I have a regex 'simple' that I'd like to use as a building block for another regex 'complex'. The trouble is, the capture groups in 'simple' are interfering with 'complex'. These low level capture groups are details I don't to care about. I'd love to remove them before the regex is consumed.

The question is: how?

Put another way, in code, this isn't working well:

simple = /(a)bc/
complex = /(#{simple}) - (#{simple})/
complex.match("abc - abc").captures # => ["abc", "a", "abc", "a"]
// when I need ["abc","abc"]

I'd much rather write:

simple = /(a)bc/
complex = /(#{simple.without_capture}) - (#{simple.without_capture})/
complex.match("abc - abc").captures # => ["abc", "abc"]

I'm a stuck on how to do this, but I'm betting it's been done before. The implementation of Regex#without_capture would need to of course account for non-capturing groups, look ahead/behind, etc. So simply removing all the () isn't enough. Also, finding the matching ) for capture groups seems a little challenging.

Thoughts?

EDIT: I forgot to mention. I don't want to manually create two versions of simple (a capturing and non-capturing). In my actual case it would be impractical to maintain both versions. It'd be much better to be able to toggle the capturing dynamically.

Upvotes: 5

Views: 16368

Answers (5)

svoop
svoop

Reputation: 3454

I know this is an old question, however, I've written a refinement for a parser project with many expressions with capture groups for scanning which need identical non-capturing counterparts for splitting.

refine Regexp do
  def decapture
    Regexp.new(to_s.gsub(/\(\?<\w+>|(?<![^\\]\\)\((?!\?)/, '(?:'))
  end
end

It works for capture groups as well as named capture groups, honors expression options, special groups and literal backslash/parenthesis couples. Here are the tests (Ruby 2.5):

describe :decapture do
  it "should replace capture groups with non-capture groups" do
    /(foo) baz (bar)/.decapture.must_equal /(?-mix:(?:foo) baz (?:bar))/
    /(foo) baz (bar)/i.decapture.must_equal /(?i-mx:(?:foo) baz (?:bar))/
  end

  it "should replace named capture groups with non-capture groups" do
    /(?<a>foo) baz (?<b>bar)/.decapture.must_equal /(?-mix:(?:foo) baz (?:bar))/
    /(?<a>foo) baz (?<b>bar)/i.decapture.must_equal /(?i-mx:(?:foo) baz (?:bar))/
  end

  it "should not replace special groups" do
    /(?:foo) (?<=baz) bar/.decapture.must_equal /(?-mix:(?:foo) (?<=baz) bar)/
  end

  it "should not replace literal round brackets" do
    /\(foo\)/.decapture.must_equal /(?-mix:\(foo\))/
  end

  it "should replace literal backslash followed by literal round brackets" do
    /\\(foo\\)/.decapture.must_equal /(?-mix:\\(?:foo\\))/
  end
end

Upvotes: 1

Dane O&#39;Connor
Dane O&#39;Connor

Reputation: 77278

This is harder than I thought. Rather than spin more wheels if I change one requirement everything seems easy. Instead of trying to replace any capture group, replace only named capture groups.

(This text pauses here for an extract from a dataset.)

[CCSD(T)//ωB97X-D3(BJ)] the gas-phase dissociation BMe2(OSiH3) → BMe2 + SiH3O (remark: not checked against measurements): bond strength (BDE, 0 K) = 6.49 eV
[PBEsol on r2SCAN+rVV10 geometries] Sc in place of Hf paired with a vacancy of O at the 180° domain wall on (010) in polar orthorhombic (Pca21) Hf0.5Zr0.5O2, with the tetragonal pattern reversed and the polar layers in register, which is locally Pbca, cations ordered in planes that alternate along c, charge +1, defect at (0, 0, 0) and (0.25, -0.25, 0.25) of the non-polar parent's cell, 3-fold O site, one defect per 53 Å² of wall, wall moving with oxygen crossing the cation plane (remark: not checked against measurements; uncorrected for its images' field, which can attract the wall): energy barrier for the DW to step through the point defect, easy direction of motion = 0.871 eV, energy barrier for the domain wall to step through the defect in the harder direction = 0.947 eV, E_a for domain-wall motion past the defect (overall, easy direction) = 0.941 eV, overall energy barrier for the domain wall to pass the defect, harder direction = 0.947 eV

Thanks @JustinMorgan and @TimPietzcker for getting me this far.

This is what I've come up with:

class Regexp
  # replaces all named capture groups with non-capturing groups
  # in other words, it replaces all (?<*>...) with (?:...)
  def without_named_captures
      named_captures = %r{\(\?<[^>]+>}
      pattern = self.source.gsub(named_captures, "(?:")
      Regexp.new(pattern)
  end
end

Which passes this spec:

describe "Regexp Extensions" do
  describe "#without_named_captures" do
    it "should replace named captures with non-captures" do
      p1 = /(?<a>.*) - (?<b>.*)/
      p2 = p1.without_named_captures

      p2.should == /(?:.*) - (?:.*)/

      # sanity check
      p1.match('abc - def').should have_exactly(3).items
      p2.match('abc - def').should have_exactly(1).items
    end
  end
end

Dealing with recursion, escaping, and all the other junk, just goes away when the token is more complex than a single '('. If I use named captures everywhere, I can use this method. If I don't, well things behave normally.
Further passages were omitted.